Let $p$ be a prime. Show that there are infinitely many positive integers $n$ such that $p$ divides $2^{n}-n$
Proof:
If $p=2, p$ divides $2^{n}-n$ for every even positive integer $n$.
We assume that $p$ is odd.
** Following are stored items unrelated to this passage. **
compound	space group	case	functional	remark	result	measured
δ-H2Ti	Fm-3m, No. 225	+2.4% [111] uniaxial strain	DFT-r2SCAN	without LO-TO splitting	highest optical phonon frequency at Γ 1364 cm⁻¹	-
FNiPSn	P4/mmm, No. 123	-	DFT-PBEsol	-	density of states within about 0.2 eV of the Fermi energy 1.090 states/eV per atom; average vF 2.298 10⁵ m/s; spin polarisation of the electronic states near the Fermi level -79.37 %; maximum spin magnetic moment on a single atom 0.691 μ_B	-
Bi2Cd3Cl8S2	C2/m, No. 12	-	r2SCAN+D3(BJ)	-	average of the 2 shortest interatomic distances from the Cd site 2.433 angstrom	-
CoFe	Pm-3m, No. 221	-	DFT-PBE	-	net magnetic moment μ 2.30 μB/atom	saturation moment per atom = 2.5 μB (0 K)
DFT results

With scalar-relativistic r2SCAN, we obtain for an isolated neutral Ge–Y atom pair (lowest electronic state identified) a HOMO energy at 0.3 Å of -3.42 eV, a HOMO energy at 0.35 Å of -2.89 eV, a HOMO energy at 0.4 Å of -2.52 eV, a HOMO energy at 0.45 Å of -3.28 eV, a HOMO energy at 0.5 Å of -3.88 eV and a HOMO energy at 0.6 Å of -3.26 eV. With HSE06 ΔSCF on r2SCAN+rVV10 geometries, we obtain for a C atom (bonded to 3 H and Al; one of 2 alike) of intact adsorbed AlMe2(OiPr) on α-cristobalite SiO2(101) with 4.9 single silanols per nm² (coverage 0.61 per nm²) (remark: its lab check passed, but had no case like this) an EB(C 1s) (adsorbate-free surface E_vac = 0, calibrated to one experimental line) of 288.60 eV. Calculations on the reaction SiN(CH3)2* → N(CH3)2* + Si* on Si-terminated TiSi(210) (axes b < c < a) with r2SCAN+rVV10//rev-vdW-DF2 (remark: not checked against measurements) yield a reaction energy with each species adsorbed separately of 0.32 eV. With rev-vdW-DF2, we obtain for an ordered monolayer of the phosphonic acid C10H6F17O3P (R-PO(OH)2 → RPO3H* + H*, R = 1H,1H,2H,2H-perfluorodecyl, H* on a surface anion) on clean (0001) facet of α-phase Al2O3 (Γ = 3.41 molecules nm⁻², 2/cell) (remark: this kind of calculation missed its lab check; such tilts were far too large; protons moved, so the layer isn't quite the equation's product; includes a rearrangement of the surface) an average cant angle of the tails, measured from the surface normal of 34 degrees. With r2SCAN+rVV10, we obtain for substitutional sulfur on the selenium site (S_{Se}) in wurtzite CdSe a Q_Bader(S), q = 0 of -0.93 e. Calculations on the NH adsorbate on Pt(111) with rev-vdW-DF2 yield a shortest N-Pt distance (adsorbate N, surface Pt) of 2.00 Å and an intra-adsorbate N–H bond length of 1.03 Å. With PBEsol, we obtain for perovskite BaTiO3 with 2 Ba replaced by Ca in a supercell of 8 formula units (monodomain at 0 K and constant strain, one unstressed quasi-random configuration, SG P4mm, pseudocubic lattice parameters a ≤ b ≤ c) (remark: the same calculation in r2SCAN+rVV10 missed its lab check; the perovskite cell's tilts and polarity may come from its cation order; the cell is polar, so this may be a frozen ferroelectric's response) a ⟨εs⟩ of 319, a static dielectric constant along a of 465, a static dielectric constant along b of 465 and a static dielectric tensor component εcc of 26.7. Calculations on polar orthorhombic HfO2 (space group 29) with cation-site Mg at 6.25% and compensating O vacancies on 3.12% of the O sublattice (stress-free, one SQS (Hf30Mg2O62), homogeneous switching, polar layers become spacers and spacers become polar) with LDA (remark: not checked against measurements) yield an energy of the switched state referenced to the as-built state, dopants staying on the same sites of 40.1 meV per formula unit and a Ps = ΔP/2 along the c axis of 48.8 μC/cm2.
DFT results

We ran r2SCAN+SOC on the (1 1 0) tetragonal Ag1 Al3 Y4 surface (space group P4/mmm) (t_film = 5.0 Å) (remark: doubtful: it includes the strain energy of another functional's geometry) and found that its E_surf is 1.11 J/m².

Simulation summary

- BiSbSe3, freestanding sheet: optB86b-vdW E_vac − E_VBM 5.88 eV
- lead zirconium sulfide (PbZrS3) in Pnma: PBE calculated bandgap energy 1.35 eV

By Fermat's little theorem, $2^{p-1} \equiv 1(\bmod p)$.
It follows that
$
2^{(p-1)^{2 k}} \equiv 1 \equiv(p-1)^{2 k} \quad(\bmod p)
$
that is, $p$ divides $2^{n}-n$ for $n=(p-1)^{2 k}$
now i want to clarify two things
1) How by FLT they concluded that
$
2^{(p-1)^{2 k}} \equiv 1 \quad(\bmod p)
$
i mean by taking both sides $2k$ power we should get
$
2^{(p-1){2 k}} \equiv 1 \quad(\bmod p)
$
???
2)My proof –
instead of taking both sides $2k$ power as the author did i take both sides $k$ power and obtained
$
2^{(p-1){k}} \equiv 1 \quad(\bmod p)
$
now i put $
{(p-1){k}} \equiv 1 \quad(\bmod p)
$
which implies {$k=p-1,2p-1,3p-1,……..$}
so hence our infinite set is $n=${$(p-1)(p-1),(p-1)(2p-1),(p-1)(3p-1)………$}
Is this correct???
thankyou
Best Answer
There's probably a theorem that makes quick work of the problem, but an easy way to see things is to look at the exponent $(p-1)^{2k}$ and rewrite it as $(p-1)^{2k-1}(p-1)$. Call this exponent $m(p-1)$. Now $2^{(p-1)^{2k}}=2^{m(p-1)}=(2^m)^{p-1}\equiv 1 \bmod p$